**TASK DETAILS:** Search the records below for the string "displacement" and copy each line where it turns up.

───── SUPPLIED ENTRIES

{"compound": "HfSnS2", "space_group": "R-3m, rhombohedral", "method": "PBEsol", "N(E) within ~0.2 eV of EF [states/eV per atom]": 0.431, "⟨vF⟩ [10⁵ m/s]": 7.056, "Hill-averaged shear modulus GH [GPa]": 20.21, "Hill Young's modulus EH [GPa]": 54.43, "stiffness matrix element C11 [GPa]": 112.2, "stiffness matrix element C12 [GPa]": 35.59}
{"compound": "Sc4HfRu", "space_group": "P4/mmm, tetragonal", "system": "Y-for-Sc substitution (13-fold site), 1 in 16", "method": "MACE-MPA-0 (machine-learned potential)", "energy of substitution [eV]": 0.4}
{"compound": "Nb4W3", "space_group": "R-3m", "system": "(0001) surface, 13.0 Å film", "method": "r2SCAN", "avg. NN distance rNN [Å]": 2.681, "distance between the top and bottom atomic planes of the slab [Å]": 11.44, "smallest interatomic separation [Å]": 2.488}
{"compound": "CaPb", "space_group": "P4/mmm", "system": "(110) surface, 15.1 Å film", "method": "HSE06", "work function [eV]": 3.0}
{"compound": "V4Cr2Mn3", "space_group": "P-3m1, trigonal", "system": "(10-10) surface, 13.9 Å film", "method": "r2SCAN", "avg. NN distance rNN [Å]": 2.366, "distance between the top and bottom atomic planes of the slab [Å]": 12.53, "smallest interatomic separation [Å]": 2.163}
{"compound": "Sn2GeSi5", "space_group": "Cmm2", "system": "neutral Si-on-Ge antisite, 32-atom cell, from the pure elements", "method": "LDA", "remark": "doubtful: it includes the strain energy of another functional's geometry", "formation enthalpy [eV]": 0.1}
{"compound": "PuWC2", "space_group": "Pnma, orthorhombic", "system": "neutral Pu vacancy, 32-atom cell", "method": "PBEsol", "N(E) within ~0.4 eV of EF [states/eV per atom]": 1.230, "spin polarization P close to the Fermi level [%]": 10.65, "total magnetization of the cell [μB]": 4.514}
{"compound": "RbAuC2", "space_group": "P4/mmm", "method": "r2SCAN", "ΔEf [eV/atom]": 0.1}
{"compound": "chalcopyrite zinc silicon arsenide", "space_group": "I-42d, tetragonal", "measured": "band gap = 1.7 eV (chalcopyrite, 300 K, direct)", "method": "rev-vdW-DF2", "computed maximum gap around the Fermi energy [eV]": 0.889, "computed highest occupied to lowest unoccupied eigenvalue gap [eV]": 0.889}
{"compound": "NaLiZnO2", "space_group": "C2/m, monoclinic", "method": "r2SCAN", "average electron effective mass [m0]": 0.39}
{"compound": "D03 triiron silicide", "system": "vanadium-for-Si substitution, 1 in 8", "method": "PBEsol", "remark": "doubtful", "energy of substitution [eV]": 1.0}
{"compound": "NbIr3", "space_group": "P63/mmc, hexagonal", "method": "rVV10+SOC", "ΔEf [eV/atom]": -0.6}
{"compound": "Sn2Se3", "space_group": "R-3c", "system": "(0001) surface, 6.5 Å film", "method": "HSE06", "remark": "doubtful: this k-mesh is coarse for a metal", "E_vac − E_CBM [eV]": 4.2}
{"compound": "Be2Cd2Zn3S7", "space_group": "Cm, monoclinic", "system": "neutral Zn antisite on the Be site (site 1 of 2), 42-atom cell, from the pure elements", "method": "SevenNet-l3i5 (machine-learned potential)", "formation enthalpy [eV]": 0.3}
{"compound": "La2AgGa2", "space_group": "P4/mbm, tetragonal", "system": "(100) surface, 14.2 Å film", "method": "PBEsol", "N(E) within ~0.2 eV of EF [states/eV per atom]": 0.958}
{"compound": "AuSbS2", "space_group": "P-1, triclinic", "system": "Cd-for-Sb substitution, 1 in 8", "method": "HSE06", "computed maximum gap around the Fermi energy [eV]": 1.340, "computed highest occupied to lowest unoccupied eigenvalue gap [eV]": 0.000}
{"compound": "Ca4N2ClI", "space_group": "R-3m", "system": "(11-20) surface, 7.4 Å film", "method": "HSE06", "computed direct band gap [eV]": 2.006}
{"compound": "Ti3Ni5", "space_group": "P4/mmm, tetragonal", "system": "(110) surface, 8.7 Å film", "method": "WC", "remark": "doubtful: it includes the strain energy of another functional's geometry", "specific surface energy [J m-2]": 2.3}
{"compound": "two-layer pseudowollastonite (calcium metasilicate)", "space_group": "C2/c, monoclinic", "system": "Sb-for-Ca substitution (site 2 of 2), 1 in 6", "method": "r2SCAN", "total magnetization of the cell [μB]": 1, "largest local magnetic moment (spin contribution) [μB]": 0.164}
{"compound": "MnNiZn6", "space_group": "P4/mmm, tetragonal", "system": "Co-for-Ni substitution, 1 in 4", "method": "PBEsol", "remark": "doubtful", "total magnetization of the cell [μB]": 11.56}
{"compound": "NaCaLaF6", "space_group": "P3, trigonal", "system": "neutral F vacancy (next to 2 Ca, 8 F, 1 La and 1 Na), 27-atom cell", "method": "r2SCAN+rVV10", "computed maximum gap around the Fermi energy [eV]": 5.883, "computed highest occupied to lowest unoccupied eigenvalue gap [eV]": 1.072}
{"compound": "CaY2Al9", "space_group": "R-3m", "system": "neutral Y-on-Al antisite (site 2 of 3), 48-atom cell", "method": "HSEsol", "N(E) within ~0.4 eV of EF [states/eV per atom]": 0.373}
{"compound": "BaPd2InAl", "space_group": "P4/nmm, tetragonal", "method": "PET-OMAD-S (machine-learned potential)", "bulk modulus B0 [GPa]": 73}
{"compound": "V9Mo", "space_group": "C2/m", "method": "r2SCAN+SOC", "N(E) within ~0.4 eV of EF [states/eV per atom]": 1.432}
{"compound": "BaCa3Al8", "space_group": "R3m", "system": "neutral Ba-on-Ca antisite (next to 12 Al, 3 Ba and 1 Ca), 48-atom cell", "method": "optB88-vdW", "N(E) within ~0.4 eV of EF [states/eV per atom]": 0.520}
{"compound": "TiCu2", "space_group": "Fd-3m, cubic", "system": "vanadium-for-Ti substitution, 1 in 8", "method": "PBEsol", "energy of substitution [eV]": 0.5}
{"compound": "Co5Si", "space_group": "P4/mmm, tetragonal", "system": "(110) surface, 9.1 Å film", "method": "HSE06", "remark": "doubtful: the cells may be in different spin or electronic states, so their differences needn't come from the stated change", "N(E) within ~0.2 eV of EF [states/eV per atom]": 0.235, "spin polarization P close to the Fermi level [%]": 19.56, "largest local magnetic moment (spin contribution) [μB]": 2.238}
{"compound": "FeRh5Ga4", "space_group": "P4/mmm", "system": "(110) surface, 4.2 Å film", "method": "r2SCAN", "work function [eV]": 4.8}
{"compound": "NaTlO2", "space_group": "I41/amd", "system": "(101) surface, 12.8 Å film", "method": "r2SCAN", "computed band gap [eV]": 1.3}
{"compound": "A15 Ta3Au", "method": "r2SCAN+SOC", "N(E) within ~0.4 eV of EF [states/eV per atom]": 1.029}
{"compound": "Ca3SbBr3", "space_group": "Pm-3m, cubic", "system": "neutral Sb interstitial, 28-atom cell", "method": "PBEsol", "largest host-atom relaxation distance [Å]": 1.640}
{"compound": "Gadox (GOS)", "system": "(11-20) surface, 7.6 Å film", "method": "r2SCAN", "specific surface energy [J m-2]": 1.2}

{"formula": "Mg8Bi", "sg": "#139", "case": "(1 0 0) face, 19.4 Å thick film", "xc": "DFT (PBEsol)", "workfunction [eV]": 3.47}
{"formula": "NiTaO4", "sg": "#109", "xc": "PBEsol+U", "largest local magnetic moment (spin contribution) [μB]": 1.123}
{"formula": "BaPdI4O12", "sg": "#1", "case": "tin incorporated on the iodine sublattice (Sn_{I}) (site 3 of 4), doped with 12.5% tin", "xc": "DFT (PBEsol)", "lattice parameter a [Å]": 5.692, "b-axis length [Å]": 7.396, "unit-cell edge length c [Å]": 7.739, "avg. dopant–NN distance (3 neighbors) [Å]": 2.012, "volumetric strain based on volume per atom [%]": -2.595}
{"formula": "Ta3W3Mo", "sg": "#160", "case": "(11-20) face, 6.8 Å thick film", "xc": "HSE06 hybrid DFT", "remark": "doubtful: it includes the strain energy of another functional's geometry", "surface energy per unit area [J m⁻²]": 3.30}
{"formula": "BaLiCuAs2", "sg": "P4/nmm", "xc": "r2SCAN meta-GGA", "average volume per atom [Å³/atom]": 20.9}
{"formula": "PbSbO2I", "case": "(110) thin film, ~11 Å thick, indexed on the ordered crystal's axes, outermost I replaced by Cl", "xc": "HSE06 hybrid DFT", "electron affinity [eV]": 2.95}
{"formula": "PdNi3Se6", "sg": "#146", "case": "neutral nickel vacancy (V_{Ni}) (site 2 of 3), supercell size: 30 atoms, reference: pure elements", "xc": "r2SCAN meta-GGA", "formation enthalpy [eV]": 1.48}
{"formula": "Ti2TaNbC4", "sg": "Pmmm", "case": "neutral Ta-on-Ti antisite, 32-atom cell", "xc": "r2SCAN meta-GGA", "near-Fermi-level density of states (DOS, window half-width ≈ 0.4 eV) [states/eV per atom]": 0.274}
{"formula": "ordered Ta0.5Nb0.5Mo", "sg": "#123", "case": "(1 1 0) face, 6.8 Å thick film", "xc": "HSEsol+SOC", "remark": "doubtful: it includes the strain energy of another functional's geometry", "surface energy per unit area [J m⁻²]": 3.27}
{"formula": "FrCsKNbO4", "sg": "#82", "xc": "vdW-DF-cx", "conduction-band effective mass [mₑ]": 0.48}
{"formula": "Hg5Zn3Te8", "sg": "P1", "case": "neutral Te vacancy (site 4 of 8), 32-atom cell", "xc": "r2SCAN meta-GGA", "average outward displacement of the defect's nearest neighbors [Å]": -0.295, "maximum atomic displacement in the host lattice [Å]": 2.463}
{"formula": "IrCo4", "sg": "#87", "xc": "SCAN+rVV10", "near-Fermi-level density of states (DOS, window half-width ≈ 0.2 eV) [states/eV per atom]": 0.646, "spin polarization near the Fermi level [%]": -38.87, "largest local magnetic moment (spin contribution) [μB]": 1.963}
{"formula": "Al5P2Sb3", "sg": "Imm2", "xc": "DFT-LDA", "hole effective mass (harmonic mean over directions) [mₑ]": 0.317}
{"formula": "HfPtSe2Te2", "sg": "#8", "xc": "PET-OMat-S (machine-learned potential)", "remark": "doubtful: it includes the strain energy of another functional's geometry", "formation enthalpy [eV atom⁻¹]": -0.71}
{"formula": "PdNiCuIn2", "sg": "#156", "xc": "r2SCAN meta-GGA", "lattice parameter a [Å]": 4.314, "unit-cell edge length c [Å]": 5.232}
{"formula": "ordered In0.125Ga0.875Se0.75S0.25", "sg": "#156", "case": "cadmium incorporated on the indium sublattice (Cd_{In}), 1 of 4 replaced", "xc": "r²SCAN+D3(BJ)", "lattice parameter a [Å]": 3.741, "unit-cell edge length c [Å]": 31.92, "avg. dopant–NN distance (4 neighbors) [Å]": 2.603, "volumetric strain based on volume per atom [%]": -0.728}
{"formula": "Tl2MnCl2Br4", "sg": "#139", "xc": "HSE06 hybrid DFT", "conduction-band effective mass [mₑ]": 0.54}
{"formula": "Mn5Fe7Co2Ge2", "sg": "#6", "xc": "r2SCAN meta-GGA", "average distance between Fe and its 8 nearest neighbours [Å]": 2.502, "average distance between Mn and its 8 nearest neighbours [Å]": 2.505}
{"formula": "AgAl", "sg": "#59", "case": "(0 0 1) face, 18.9 Å thick film", "xc": "r2SCAN meta-GGA", "surface energy per unit area [J m⁻²]": 1.47}
{"formula": "BeLa3CrS7", "sg": "#173", "case": "neutral sulfur vacancy (V_{S}) (site 2 of 3), 24-atom supercell", "xc": "HSE06 hybrid DFT", "remark": "not the ground state", "maximum atomic displacement in the host lattice [Å]": 0.289}
{"formula": "ordered Cd0.25Zn0.75O", "sg": "#6", "xc": "GW (G0W0@r²SCAN)", "computed largest Eg near the Fermi energy [eV]": 1.524, "computed energy gap between occupied and unoccupied states [eV]": 1.524, "experiment": "Cd0.25Zn0.75O (alloy, P63mc): band gap 2.46 eV (film, near-band-edge luminescence)"}
{"formula": "NbV2C", "sg": "#63", "xc": "optB88-vdW", "near-Fermi-level density of states (DOS, window half-width ≈ 0.2 eV) [states/eV per atom]": 0.524}
{"formula": "Au2AgIn2Sn", "sg": "#115", "case": "palladium incorporated on the tin sublattice (Pd_{Sn}), 1 of 4 replaced", "xc": "vdW-DF2", "remark": "doubtful: it includes the strain energy of another functional's geometry", "substitution energy E_sub [eV]": -0.11}
{"formula": "PuCu2Si2", "sg": "#139", "case": "(1 0 0) face, 5.9 Å thick film", "xc": "PET-OMat-S (machine-learned potential)", "remark": "not the ground state", "surface energy per unit area [J m⁻²]": 1.53}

──────────

**RESULT OF THIS EXERCISE:**
{"formula": "Hg5Zn3Te8", "sg": "P1", "case": "neutral Te vacancy (site 4 of 8), 32-atom cell", "xc": "r2SCAN meta-GGA", "average outward displacement of the defect's nearest neighbors [Å]": -0.295, "maximum atomic displacement in the host lattice [Å]": 2.463}
{"formula": "BeLa3CrS7", "sg": "#173", "case": "neutral sulfur vacancy (V_{S}) (site 2 of 3), 24-atom supercell", "xc": "HSE06 hybrid DFT", "remark": "not the ground state", "maximum atomic displacement in the host lattice [Å]": 0.289}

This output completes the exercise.